Store-bought vegetables are also a great source of seed, and these you can collect and set aside whilst you’re preparing your food. The gourd (Cucurbitaceae) family includes butternut, pumpkin, gem squash and water melon, and these are all particularly easy to cultivate from seed. They grow best in summer, so you’d need to save seed harvested now for sowing in October/November, but there’s no reason why you can’t experiment with them now and get some practice. If you are going to store them however, ensure that they are washed to remove any flesh, and dried before storing them in a container that allows air circulation. An envelope is ideal for this – remember to label it so that you know what you’re planting in a few months.
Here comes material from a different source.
Relaxed crystal structures

Pt5Se4 (I4/m), relaxed in r2SCAN:
{"group": "I4/m", "cell": {"a": 9.755, "c": 3.914}, "sites": [["Pt", "2a", 0, 0, 0], ["Pt", "8h", 0.2285, 0.3424, 0], ["Se", "8h", -0.0063, 0.2522, 0]]}

Mo5Se4 (I4/m), no spin, relaxed in r2SCAN:
{"group": "I4/m", "cell": {"a": 9.374, "c": 3.894}, "sites": [["Mo", "2a", 0, 0, 0], ["Mo", "8h", 0.3275, 0.4025, 0], ["Se", "8h", 0.067, 0.2769, 0]]}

the seeds from half a gem squash

seeds in a freshly squeezed lemon

But if you want to plant now with the intention of harvesting, then there are other foods you may have at home that you can plant in your garden:

  • Tomatoes: Save a few seeds when chopping a tomato and plant 2mm deep.
  • Peppers: Green, red, yellow and chilli peppers grow easily from seed planted in a pot or directly in the ground.
  • Ginger: Plant a piece of root that has a bud, 5cm below the surface.
  • Lemon: Lemon trees can be grown successfully from seed.  It will be approximately 5 years before you can harvest lemons from them, but in my opinion every home should have at least one lemon tree.
  • Avocado: This, as many of us know, grows easily from a pip.  It will not bear fruit for many years, but will be rewarding to plant if you have the space. Save yourself the toothpicks and plant it straight into the ground or a pot.

Most vegetable plants require a position in full sun, well-drained soil and daily watering. For more specific information, consider some online research to guide you.

Whilst you may have mixed success with your first attempt at planting vegetables, it is highly rewarding, as most have a short growing period, so you’ll notice daily signs of growth. Plus, there’s no greater pleasure than harvesting something you’ve grown in your own garden.

a young lemon tree (grown from seed) growing amongst our dicliptera clinopodia – this needs to be transplanted soon!